■ **AIM OF THE TASK**:
Could you copy the lines below exactly, leaving none out?

■ **DATA SEGMENT**:
───
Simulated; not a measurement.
{"formula": "Co2Al5", "space_group": "P6_3/mmc", "property": "sound speeds, the Debye temperature, and rough estimates of the thermal conductivity", "method": {"name": "Christoffel's equation for sound, starting from the crystal as relaxed in optB86b-vdW", "program": "VASP 6.6.1", "run_in": "optB86b-vdW", "by_quantity": ["Debye temperature, longitudinal speed of sound, transverse speed of sound: optB86b-vdW, from the elastic constants"], "in_general": "The elastic constants, from strained cells in the ground state's own method, give the speeds and the Debye temperature. Cahill's model gives the conductivity of a glass, and Slack's formula a rough one for the crystal, with no scattering calculated and the anharmonicity guessed from Poisson's ratio. In our test on 51 measured crystals, with r²SCAN's elastic constants, Slack's was typically off by a factor of 2.6, either way. The ground state's own program gives the stresses. Our own scripts fit the elastic constants to them, and apply the published formulas."}, "values": {"longitudinal_sound_speed_of_a_polycrystal_in_km/s": 7.47, "shear_sound_speed_of_a_polycrystal_in_km/s": 4.42, "Debye_mean_of_the_sound_speeds_in_km/s": 4.89, "highest_sound_speed_in_any_direction_in_km/s": 7.83, "lowest_sound_speed_in_any_direction_in_km/s": 4.09, "acoustic_impedance_of_a_polycrystal_in_MRayl": 32.8, "Debye_temperature_from_the_elastic_constants_in_K": 609, "least_lattice_thermal_conductivity_at_300_K_by_Cahill's_model_in_W/(m_K)": 1.26, "lattice_thermal_conductivity_at_300_K_by_Slack's_formula_in_W/(m_K)": null}, "structure": {"cell": {"a": 7.645, "c": 7.556}, "sites": [["Co", "2c", "1/3", "2/3", 0.25], ["Co", "6h", 0.8724, 0.7448, 0.25], ["Al", "2a", 0, 0, 0], ["Al", "6h", 0.5322, 0.0644, 0.25], ["Al", "12k", 0.1944, 0.3888, 0.0601]], "relaxed_in": "optB86b-vdW", "starting_structure": "a measured one from the Crystallography Open Database"}, "notes_on_the_results": {"notes": ["Sound, from the elastic constants by VASP's optB86b-vdW: in a polycrystal 7.47 km/s lengthwise and 4.42 in shear, from a bulk modulus of 131 GPa, a shear modulus of 85.9 GPa and a density of 4.39 g/cm³. Its acoustic impedance is 32.8 MRayl.", "The three waves' speeds in km/s are 7.29, 4.63 and 4.09 along a; 7.83, 4.63 and 4.63 along c. Over all directions they range from 4.09 to 7.83.", "Debye temperature: 609 K, from a mean speed of 4.89 km/s, which is over the single crystal's directions and weights the slowest waves most.", "Cahill's model gives 1.26 W/(m K) at 300 K for the conductivity that its lattice would have as a glass, which is roughly the least that it could have.", "In optB86b-vdW it is a metal, whose electrons carry and scatter heat, so Slack's estimate is left out."]}, "run_times": {"this_calculation": ["The learned potential PET-OMat, finite-difference Hessian to precondition DFT's relaxation, 4 runs (28 atoms): 9 to 11 s each on 4 vCPUs (Intel Xeon), summing to 40 s.", "VASP, optB86b-vdW relaxation in a fixed cell for the elastic constants, 4 runs (28 atoms, 8×8×8 k-mesh): from 9.6 min (2 steps) to 46 min (3 steps) on 32 vCPUs, summing to 2.0 h.", "Together these used 63 vCPU-hours."]}}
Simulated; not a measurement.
{"formula": "CaSnSiO5", "space_group": "C2/c", "property": "electric field gradients and quadrupole couplings", "method": {"name": "r²SCAN", "program": "dft", "known_error": "In our tests on 74 crystals, 83 quadrupole couplings of various elements lay typically 10% from the measured ones, and within 25% four times in five, though small ones can be far off."}, "notes": ["The gradients are for atoms at rest. Vzz is the tensor's principal value of largest size. A coupling is the size of eQVzz/h, for the isotope's tabulated quadrupole moment Q (Stone, IAEA, INDC(NDS)-0833, 2021). A site's number counts its element's sites in the structure's order.", "Spin–orbit coupling is left out, which can move the gradients at and beside Sn. In our tests it moved some heavy elements' by next to nothing, and Bi's in Bi₂Se₃ by over half.", "The remaining notes are on the crystal's structure and ground state.", "The gap in r²SCAN is typically 20 to 30% too narrow, by our tests."], "values": {"sites": {"Ca": {"Vzz_1e21_V_per_m2": 6.34, "asymmetry": 0.78, "isotope": "43Ca", "quadrupole_coupling_size_MHz": 6.25, "highest_NQR_line_MHz": 1.25}, "Sn": {"Vzz_1e21_V_per_m2": -18.3, "asymmetry": 0.12}, "Si": {"Vzz_1e21_V_per_m2": -0.95, "asymmetry": 0.57}, "O1": {"Vzz_1e21_V_per_m2": 9.67, "asymmetry": 0.67, "Vzz_axis": "along c", "isotope": "17O", "quadrupole_coupling_size_MHz": 5.98, "highest_NQR_line_MHz": 1.67}, "O2": {"Vzz_1e21_V_per_m2": 6.41, "asymmetry": 0.34, "Vzz_axis": "at 24° to its shortest bond (to Si)", "isotope": "17O", "quadrupole_coupling_size_MHz": 3.97, "highest_NQR_line_MHz": 1.16}, "O3": {"Vzz_1e21_V_per_m2": 7.1, "asymmetry": 0.28, "Vzz_axis": "at 19° to its shortest bond (to Si)", "isotope": "17O", "quadrupole_coupling_size_MHz": 4.39, "highest_NQR_line_MHz": 1.3}}}, "structure": {"cell": {"a": 6.696, "b": 8.902, "c": 7.172, "beta": 113.48}, "sites": [["Ca", "4e", 0, 0.3369, 0.25], ["Sn", "4a", 0, 0, 0], ["Si", "4e", 0, 0.6812, 0.25], ["O", "4e", 0, 0.0876, 0.25], ["O", "8f", 0.1092, 0.2131, 0.628], ["O", "8f", 0.1752, 0.4333, 0.9124]], "relaxed_in": "r²SCAN", "starting_structure": "a measured one from the Crystallography Open Database"}, "ground_state": {"method": "r²SCAN", "program": "dft", "energy_above_hull_meV_per_atom": 0, "magnetic_order": "none"}, "notes_on_the_results": {"notes": ["By Löwdin's projections, O1's p orbital along the axis of Vzz holds 1.54 electrons, and the two across it 1.79 each on average; O2's p orbital along the axis of Vzz holds 1.60 electrons, and the two across it 1.77 each on average; O3's p orbital along the axis of Vzz holds 1.59 electrons, and the two across it 1.78 each on average. These counts move charge from anions to cations, so they compare only between sites with like neighbours, and to about 0.03 electron. They can explain a change of tens of percent in a gradient, but no smaller one."]}, "run_times": {"this_property": ["r²SCAN single point with electric field gradients (16 atoms, 245 k-points): 10 s on 16 vCPUs (Intel Xeon).", "r²SCAN single point (16 atoms, 245 k-points): 8 s on 16 vCPUs (AMD EPYC).", "Together these used 4.8 vCPU-minutes."]}}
───
■ **RESULT OF THE EXERCISE**:
Simulated; not a measurement.
{"formula": "Co2Al5", "space_group": "P6_3/mmc", "property": "sound speeds, the Debye temperature, and rough estimates of the thermal conductivity", "method": {"name": "Christoffel's equation for sound, starting from the crystal as relaxed in optB86b-vdW", "program": "VASP 6.6.1", "run_in": "optB86b-vdW", "by_quantity": ["Debye temperature, longitudinal speed of sound, transverse speed of sound: optB86b-vdW, from the elastic constants"], "in_general": "The elastic constants, from strained cells in the ground state's own method, give the speeds and the Debye temperature. Cahill's model gives the conductivity of a glass, and Slack's formula a rough one for the crystal, with no scattering calculated and the anharmonicity guessed from Poisson's ratio. In our test on 51 measured crystals, with r²SCAN's elastic constants, Slack's was typically off by a factor of 2.6, either way. The ground state's own program gives the stresses. Our own scripts fit the elastic constants to them, and apply the published formulas."}, "values": {"longitudinal_sound_speed_of_a_polycrystal_in_km/s": 7.47, "shear_sound_speed_of_a_polycrystal_in_km/s": 4.42, "Debye_mean_of_the_sound_speeds_in_km/s": 4.89, "highest_sound_speed_in_any_direction_in_km/s": 7.83, "lowest_sound_speed_in_any_direction_in_km/s": 4.09, "acoustic_impedance_of_a_polycrystal_in_MRayl": 32.8, "Debye_temperature_from_the_elastic_constants_in_K": 609, "least_lattice_thermal_conductivity_at_300_K_by_Cahill's_model_in_W/(m_K)": 1.26, "lattice_thermal_conductivity_at_300_K_by_Slack's_formula_in_W/(m_K)": null}, "structure": {"cell": {"a": 7.645, "c": 7.556}, "sites": [["Co", "2c", "1/3", "2/3", 0.25], ["Co", "6h", 0.8724, 0.7448, 0.25], ["Al", "2a", 0, 0, 0], ["Al", "6h", 0.5322, 0.0644, 0.25], ["Al", "12k", 0.1944, 0.3888, 0.0601]], "relaxed_in": "optB86b-vdW", "starting_structure": "a measured one from the Crystallography Open Database"}, "notes_on_the_results": {"notes": ["Sound, from the elastic constants by VASP's optB86b-vdW: in a polycrystal 7.47 km/s lengthwise and 4.42 in shear, from a bulk modulus of 131 GPa, a shear modulus of 85.9 GPa and a density of 4.39 g/cm³. Its acoustic impedance is 32.8 MRayl.", "The three waves' speeds in km/s are 7.29, 4.63 and 4.09 along a; 7.83, 4.63 and 4.63 along c. Over all directions they range from 4.09 to 7.83.", "Debye temperature: 609 K, from a mean speed of 4.89 km/s, which is over the single crystal's directions and weights the slowest waves most.", "Cahill's model gives 1.26 W/(m K) at 300 K for the conductivity that its lattice would have as a glass, which is roughly the least that it could have.", "In optB86b-vdW it is a metal, whose electrons carry and scatter heat, so Slack's estimate is left out."]}, "run_times": {"this_calculation": ["The learned potential PET-OMat, finite-difference Hessian to precondition DFT's relaxation, 4 runs (28 atoms): 9 to 11 s each on 4 vCPUs (Intel Xeon), summing to 40 s.", "VASP, optB86b-vdW relaxation in a fixed cell for the elastic constants, 4 runs (28 atoms, 8×8×8 k-mesh): from 9.6 min (2 steps) to 46 min (3 steps) on 32 vCPUs, summing to 2.0 h.", "Together these used 63 vCPU-hours."]}}
Simulated; not a measurement.
{"formula": "CaSnSiO5", "space_group": "C2/c", "property": "electric field gradients and quadrupole couplings", "method": {"name": "r²SCAN", "program": "dft", "known_error": "In our tests on 74 crystals, 83 quadrupole couplings of various elements lay typically 10% from the measured ones, and within 25% four times in five, though small ones can be far off."}, "notes": ["The gradients are for atoms at rest. Vzz is the tensor's principal value of largest size. A coupling is the size of eQVzz/h, for the isotope's tabulated quadrupole moment Q (Stone, IAEA, INDC(NDS)-0833, 2021). A site's number counts its element's sites in the structure's order.", "Spin–orbit coupling is left out, which can move the gradients at and beside Sn. In our tests it moved some heavy elements' by next to nothing, and Bi's in Bi₂Se₃ by over half.", "The remaining notes are on the crystal's structure and ground state.", "The gap in r²SCAN is typically 20 to 30% too narrow, by our tests."], "values": {"sites": {"Ca": {"Vzz_1e21_V_per_m2": 6.34, "asymmetry": 0.78, "isotope": "43Ca", "quadrupole_coupling_size_MHz": 6.25, "highest_NQR_line_MHz": 1.25}, "Sn": {"Vzz_1e21_V_per_m2": -18.3, "asymmetry": 0.12}, "Si": {"Vzz_1e21_V_per_m2": -0.95, "asymmetry": 0.57}, "O1": {"Vzz_1e21_V_per_m2": 9.67, "asymmetry": 0.67, "Vzz_axis": "along c", "isotope": "17O", "quadrupole_coupling_size_MHz": 5.98, "highest_NQR_line_MHz": 1.67}, "O2": {"Vzz_1e21_V_per_m2": 6.41, "asymmetry": 0.34, "Vzz_axis": "at 24° to its shortest bond (to Si)", "isotope": "17O", "quadrupole_coupling_size_MHz": 3.97, "highest_NQR_line_MHz": 1.16}, "O3": {"Vzz_1e21_V_per_m2": 7.1, "asymmetry": 0.28, "Vzz_axis": "at 19° to its shortest bond (to Si)", "isotope": "17O", "quadrupole_coupling_size_MHz": 4.39, "highest_NQR_line_MHz": 1.3}}}, "structure": {"cell": {"a": 6.696, "b": 8.902, "c": 7.172, "beta": 113.48}, "sites": [["Ca", "4e", 0, 0.3369, 0.25], ["Sn", "4a", 0, 0, 0], ["Si", "4e", 0, 0.6812, 0.25], ["O", "4e", 0, 0.0876, 0.25], ["O", "8f", 0.1092, 0.2131, 0.628], ["O", "8f", 0.1752, 0.4333, 0.9124]], "relaxed_in": "r²SCAN", "starting_structure": "a measured one from the Crystallography Open Database"}, "ground_state": {"method": "r²SCAN", "program": "dft", "energy_above_hull_meV_per_atom": 0, "magnetic_order": "none"}, "notes_on_the_results": {"notes": ["By Löwdin's projections, O1's p orbital along the axis of Vzz holds 1.54 electrons, and the two across it 1.79 each on average; O2's p orbital along the axis of Vzz holds 1.60 electrons, and the two across it 1.77 each on average; O3's p orbital along the axis of Vzz holds 1.59 electrons, and the two across it 1.78 each on average. These counts move charge from anions to cations, so they compare only between sites with like neighbours, and to about 0.03 electron. They can explain a change of tens of percent in a gradient, but no smaller one."]}, "run_times": {"this_property": ["r²SCAN single point with electric field gradients (16 atoms, 245 k-points): 10 s on 16 vCPUs (Intel Xeon).", "r²SCAN single point (16 atoms, 245 k-points): 8 s on 16 vCPUs (AMD EPYC).", "Together these used 4.8 vCPU-minutes."]}}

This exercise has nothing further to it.